• From time to time I revisit my processes and self-made tools that create the XML and the tiles to keep them up-to-date. Since ever I have been converting the equirectangular image to cubes and then the cubes to tiles. For multiple resolutions of course. The following question has been asked a decade ago but I don't find a more recent one: Is this still the state of the art?


    I don't mind converting to cubes first, but I'm wondering if using a sphere instead would be fine as well (plus split the sphere into tiles). Is there an advantage for one or the other way? Which one creates the best results, sphere or cubes?


    Michael

  • Multiresolution CUBE is the most efficient projection in tile and data usage for full spherical imagery that is currently supported by krpano. Beyond 60 degrees latitude at the poles the spherical format starts to get quite wasteful (from 50% to 100% wasteful from 60 degrees to 90 degrees). The spherical format is best for partial panoramas, especially if they do not include much above or below 60 degrees latitudes. Technically, the percent waste is a 1- ( COS(angle above or below horizon)). A truly state of the art projection would be the spherical projection from -60 to +60 and a flat top and bottom multiresolution square projection of what is above 60 degrees (it would be a circle projected onto the square) as even the cube gets less efficient towards the corners. I don't know if this projection exists but would be happy to take credit and name it.

  • Hi,

    right, good explanation by odysseyjason!

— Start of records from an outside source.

DFT results

[r²SCAN+rVV10] Li2SnBi (P4/mmm): energy width of the hyperbolic regime = 0.86 eV, CIELAB chroma C*ab = 18, L* colour parameter = 94, redness (a*) = -2, b* (yellowness/blueness) = 18, minimum ħω_p over polarizations = 6.17 eV
[r²SCAN+rVV10] Th2NbN3 (Immm): energy width of the hyperbolic regime = 0.00 eV, CIELAB chroma C*ab = 9, L* colour parameter = 66, redness (a*) = 5, b* (yellowness/blueness) = 7, minimum ħω_p over polarizations = 2.62 eV
[r²SCAN+rVV10] PdAsSe (P213): energy width of the hyperbolic regime = 0.00 eV, CIELAB chroma C*ab = 3, L* colour parameter = 72, redness (a*) = 2, b* (yellowness/blueness) = -3, minimum ħω_p over polarizations = 3.59 eV
[r²SCAN+rVV10] KTlGe (P63/mmc): energy width of the hyperbolic regime = 0.39 eV, CIELAB chroma C*ab = 11, L* colour parameter = 69, redness (a*) = 0.00, b* (yellowness/blueness) = -11, solar absorption efficiency of a flat surface = 58 %
[r2SCAN meta-GGA] Ca2GaGe3 (P63/mmc): energy width of the hyperbolic regime = 0.00 eV, CIELAB chroma C*ab = 1, L* colour parameter = 73, redness (a*) = 0.00, b* (yellowness/blueness) = 1, minimum ħω_p over polarizations = 2.66 eV
[r2SCAN meta-GGA] Y2PdIn (Fm-3m): energy width of the hyperbolic regime = 0.00 eV, CIELAB chroma C*ab = 7, L* colour parameter = 68, redness (a*) = 2, b* (yellowness/blueness) = 7, minimum ħω_p over polarizations = 4.65 eV
[r2SCAN meta-GGA] Y3NiC4 (Immm): energy width of the hyperbolic regime = 0.00 eV, CIELAB chroma C*ab = 6, L* colour parameter = 69, redness (a*) = 1, b* (yellowness/blueness) = 6, minimum ħω_p over polarizations = 1.89 eV
[r2SCAN meta-GGA] Mg2AgIn (Fm-3m): energy width of the hyperbolic regime = 0.00 eV, L* colour parameter = 91, minimum ħω_p over polarizations = 7.48 eV
[r²SCAN+rVV10] NiAs-type PtSb: energy width of the hyperbolic regime = 0.00 eV, CIELAB chroma C*ab = 5, L* colour parameter = 86, redness (a*) = -1, b* (yellowness/blueness) = 5, minimum ħω_p over polarizations = 6.52 eV
[r2SCAN meta-GGA] Y2Mg4Cd2Te (I4/mmm): energy width of the hyperbolic regime = 0.00 eV, CIELAB chroma C*ab = 3, L* colour parameter = 87, redness (a*) = -2, b* (yellowness/blueness) = -3, minimum ħω_p over polarizations = 3.83 eV
[r²SCAN+rVV10] HfTiInC (P63mc): energy width of the hyperbolic regime = 0.00 eV, CIELAB chroma C*ab = 5, L* colour parameter = 77, redness (a*) = -2, b* (yellowness/blueness) = 5, minimum ħω_p over polarizations = 1.83 eV
[r²SCAN+rVV10] CaSiBr (P-3m1): energy width of the hyperbolic regime = 0.00 eV, CIELAB chroma C*ab = 11, L* colour parameter = 60, redness (a*) = 1, b* (yellowness/blueness) = -11, solar absorption efficiency of a flat surface = 71 %
[r2SCAN meta-GGA] BaGa3Al2 (I4/mmm): energy width of the hyperbolic regime = 0.06 eV, CIELAB chroma C*ab = 5, L* colour parameter = 82, redness (a*) = 5, b* (yellowness/blueness) = -2, minimum ħω_p over polarizations = 1.81 eV
[r²SCAN+rVV10] Ba3Sn4F2 (I4/mmm): energy width of the hyperbolic regime = 2.26 eV, CIELAB chroma C*ab = 1, L* colour parameter = 85, redness (a*) = -1, b* (yellowness/blueness) = 1, minimum ħω_p over polarizations = 0.14 eV
[r2SCAN meta-GGA] Ca3Mg4Si4 (Immm): energy width of the hyperbolic regime = 0.13 eV, CIELAB chroma C*ab = 6, L* colour parameter = 78, redness (a*) = -2, b* (yellowness/blueness) = -5, solar absorption efficiency of a flat surface = 53 %
[r2SCAN meta-GGA] IrO2 (P42/mnm): energy width of the hyperbolic regime = 0.00 eV, CIELAB chroma C*ab = 15, L* colour parameter = 45, redness (a*) = 15, b* (yellowness/blueness) = -2, minimum ħω_p over polarizations = 3.20 eV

    As always there are advantages and disadvantages, e.g.
    - the advantage of using spherical would be one less conversion step
    - but therefore the more tiles would need to be loaded to fully render the pole areas

    That means for smaller 360x180 panos that don't have many tiles using spherical can be a consideration.
    Or for panos that will be rarely viewed (or even zoomed-in) at the pole areas.

    Just test a few panos with cube-conversion and without. For doing that e.g. just change the 'converttocube=true' setting in the vtour-multires.config.

    Best regards,
    Klaus

  • Just test a few panos with cube-conversion and without. For doing that e.g. just change the 'converttocube=true' setting in the vtour-multires.config.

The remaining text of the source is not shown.